Top of EXCERPTED TEXT

9.12. Thereafter on 14
February 2013 the transfer costs in the amount of R91 633.40 was paid
by the Trust.
9.13. On 18 February 2013
a further email was directed to the Trust only by Me Adele Norval,
secretary of the first respondent,
informing fifth respondent:

I have not
heard anything from you about the guarantee. It is my instructions
from the liquidators that if we do not receive the
guarantee by close
of business today, they will cancel the agreement and you will
forfeit all monies already paid, as breach of
the contract. The
property will then be put back on auction. Please let me know.
Regards,
Adele
Coopers Bezuidenhout”
9.14. Subsequently on 19
February 2013 a letter addressed to the Haripersad Family Trust by
email (a copy of which was sent to the
applicant’s email
address) informed the Trust that

We therefore
inform you herewith in terms of paragraph 5 of our said letter as
read with clause 15 of the said agreement of sale,
that the sellers
herewith cancel the said agreement of sale, between our clients, as
the sellers, and you the purchaser and the
sellers retain all amounts
paid by you as rouwkoop which you forfeit to our clients as provided
for by the said agreement.”
[10] It is clear that the
agreement entered into between the trustees and the applicant had
never at any stage been cancelled in
terms of the provisions of the
agreement or otherwise. The only contention of the respondents
regarding cancellation of the agreement
with the applicant, were that
the applicant had stepped away from the agreement, thereby apparently
abandoning it, according to
the respondents.

Bottom of EXCERPTED TEXT

EXERCISE DIRECTIONS: In the excerpt about the cancelled sale agreement, what amount did the Trust pay in transfer costs on 14 February 2013?

Top of INPUT DATA

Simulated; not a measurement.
{"formula": "Ba10Sb4O3", "space_group": "I4/mmm", "property": "relaxed structure and formation energy", "method": {"name": "r²SCAN+rVV10", "program": "dft"}, "notes": ["The values with spin–orbit coupling rest on a further run, with no atom moved. All the others leave it out.", "The hull is built from a list of measured and predicted phases of these elements, in the same method. Most of those were relaxed by a learned potential and then loosely by DFT, which in a few left the potential's cell as it was.", "The states at the Fermi level are averaged over about 0.1 eV.", "A label such as Ba1 counts that element's sites, in the structure's order.", "The formation energy is relative to bcc Ba, rhombohedral Sb and O₂ molecules.", "Our list of phases has no other structure of this formula, so none was compared."], "structure": {"cell": {"a": 5.332, "c": 39.466}, "sites": [["Ba", "4c", 0, 0.5, 0], ["Ba", "4e", 0, 0, 0.0683], ["Ba", "4e", 0, 0, 0.2136], ["Ba", "8g", 0, 0.5, 0.1374], ["Sb", "4e", 0, 0, 0.302], ["Sb", "4e", 0, 0, 0.4321], ["O", "2a", 0, 0, 0], ["O", "4e", 0, 0, 0.1379]], "relaxed_in": "r²SCAN+rVV10", "before_relaxation": {"source": "a calculated one from the Alexandria database", "space_group": "I4/mmm", "cell": {"a": 5.423, "c": 40.023}, "sites": [["Ba", "4c", 0, 0.5, 0], ["Ba", "4e", 0, 0, 0.0687], ["Ba", "4e", 0, 0, 0.2141], ["Ba", "8g", 0, 0.5, 0.1382], ["Sb", "4e", 0, 0, 0.302], ["Sb", "4e", 0, 0, 0.432], ["O", "2a", 0, 0, 0], ["O", "4e", 0, 0, 0.1382]]}}, "values": {"formation_energy_eV_per_atom": -1.806, "energy_above_hull_meV_per_atom": 21, "cohesive_energy_eV_per_atom": 4.28, "band_gap_eV": 0.0, "states_at_fermi_level_per_eV_per_atom": 0.42, "unenhanced_sommerfeld_coefficient_mJ_per_K2_per_mol_of_atoms": 0.98, "density_g_per_cm3": 5.65, "volume_Å3_per_atom": 33.0, "magnetic_order": "none", "formation_energy_with_spin_orbit_eV_per_atom": -1.807, "band_gap_with_spin_orbit_eV": 0.0, "states_at_fermi_level_with_spin_orbit_per_eV_per_atom": 0.42, "dimensions_of_bonding": 3, "is_polar": false, "nearest_neighbours_Å": {"Ba–O": 2.67, "Ba–Sb": 3.49}, "neighbours": {"Ba1": "2 O at 2.67 Å (180° apart), 8 Ba (4 at 3.77 and 4 at 3.79 Å) and 4 Sb at 3.78 Å", "Ba2": "2 O at 2.70 and 2.75 Å (180° apart) and 4 Sb at 3.77 Å", "Ba3": "1 O at 2.99 Å and 5 Sb (1 at 3.49 and 4 at 3.82 Å)", "Ba4": "2 O at 2.67 Å (179° apart), 4 Sb (2 at 3.58 and 2 at 3.83 Å) and 6 Ba (4 at 3.77 and 2 at 3.81 Å)", "Sb1": "9 Ba (1 at 3.49, 4 at 3.58 and 4 at 3.82 Å)", "Sb2": "12 Ba (4 at 3.77, 4 at 3.78 and 4 at 3.83 Å) [cuboctahedron]", "O1": "6 Ba (4 at 2.67 and 2 at 2.70 Å) [OBa₆ octahedron]", "O2": "6 Ba (4 at 2.67, 1 at 2.75 and 1 at 2.99 Å) [OBa₆ octahedron, uneven bonds]"}, "lowest_mixture_of_other_formulas": [{"formula": "Ba4Sb2O", "space_group": "I4mm", "share_of_atoms": 0.824, "formation_energy_eV_per_atom": -1.814, "structure_is_by_analogy": true}, {"formula": "BaO", "space_group": "Fm-3m", "share_of_atoms": 0.118, "formation_energy_eV_per_atom": -2.831, "structure_is_from": "the Materials Project"}, {"formula": "Ba", "share_of_atoms": 0.059}], "energy_above_that_mixture_meV_per_atom": 21}, "notes_on_the_results": {"notes": ["DFT reaches this structure both by itself and after a learned potential has taken the relaxation's first steps. No distortion of lower symmetry was looked for, except any that an order of spins or orbitals brings, so the crystal may be unstable against one.", "No moments survive from a start with parallel spins."], "on_the_method": {"known_error": "On compounds with a large volume per atom in our tests, it missed measured formation enthalpies by 0.06 eV per atom and volumes by 1.7% on average. Its competing phases and elements may have used any of our builds. Put on one zero, their energies agreed within 0.13 meV per atom in nine of ten, but about one magnetic run in fifty ended in another state."}}, "run_times": {"relaxation_and_ground_state": ["The learned potential PET-MAD, first guess at the structure, which DFT may not use (17 atoms): 11 s on 4 vCPUs (AMD EPYC).", "r²SCAN+rVV10 single point, 3 runs (17 atoms): from 15 s (81 k-points, light settings) to 38 s (25 k-points, spin-polarised) on 4 vCPUs (AMD EPYC), summing to 86 s.", "r²SCAN+rVV10 single point, 2 runs (17 atoms): 12 s (81 k-points, spin-polarised, light settings) and 14 s (200 k-points) on 16 vCPUs (AMD EPYC).", "r²SCAN+rVV10 relaxation, 2 runs (17 atoms): 9 s (25 k-points, 4 steps) and 17 s (81 k-points, 6 steps) on 16 vCPUs (AMD EPYC).", "r²SCAN+rVV10 single point with band energies (17 atoms, 81 k-points, bands at 60 k-points): 23 s on 16 vCPUs (AMD EPYC).", "r²SCAN+rVV10 single point with density of states (17 atoms, 49 k-points, 392-point k-mesh for the density of states): 15 s on 16 vCPUs (AMD EPYC).", "r²SCAN+rVV10+SOC single point with density of states (17 atoms, 49 k-points, 392-point k-mesh for the density of states): 49 s on 16 vCPUs (AMD EPYC).", "Together these used 44 vCPU-minutes."]}}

Bottom of INPUT DATA

ANSWER TO THIS EXERCISE: R91 633.40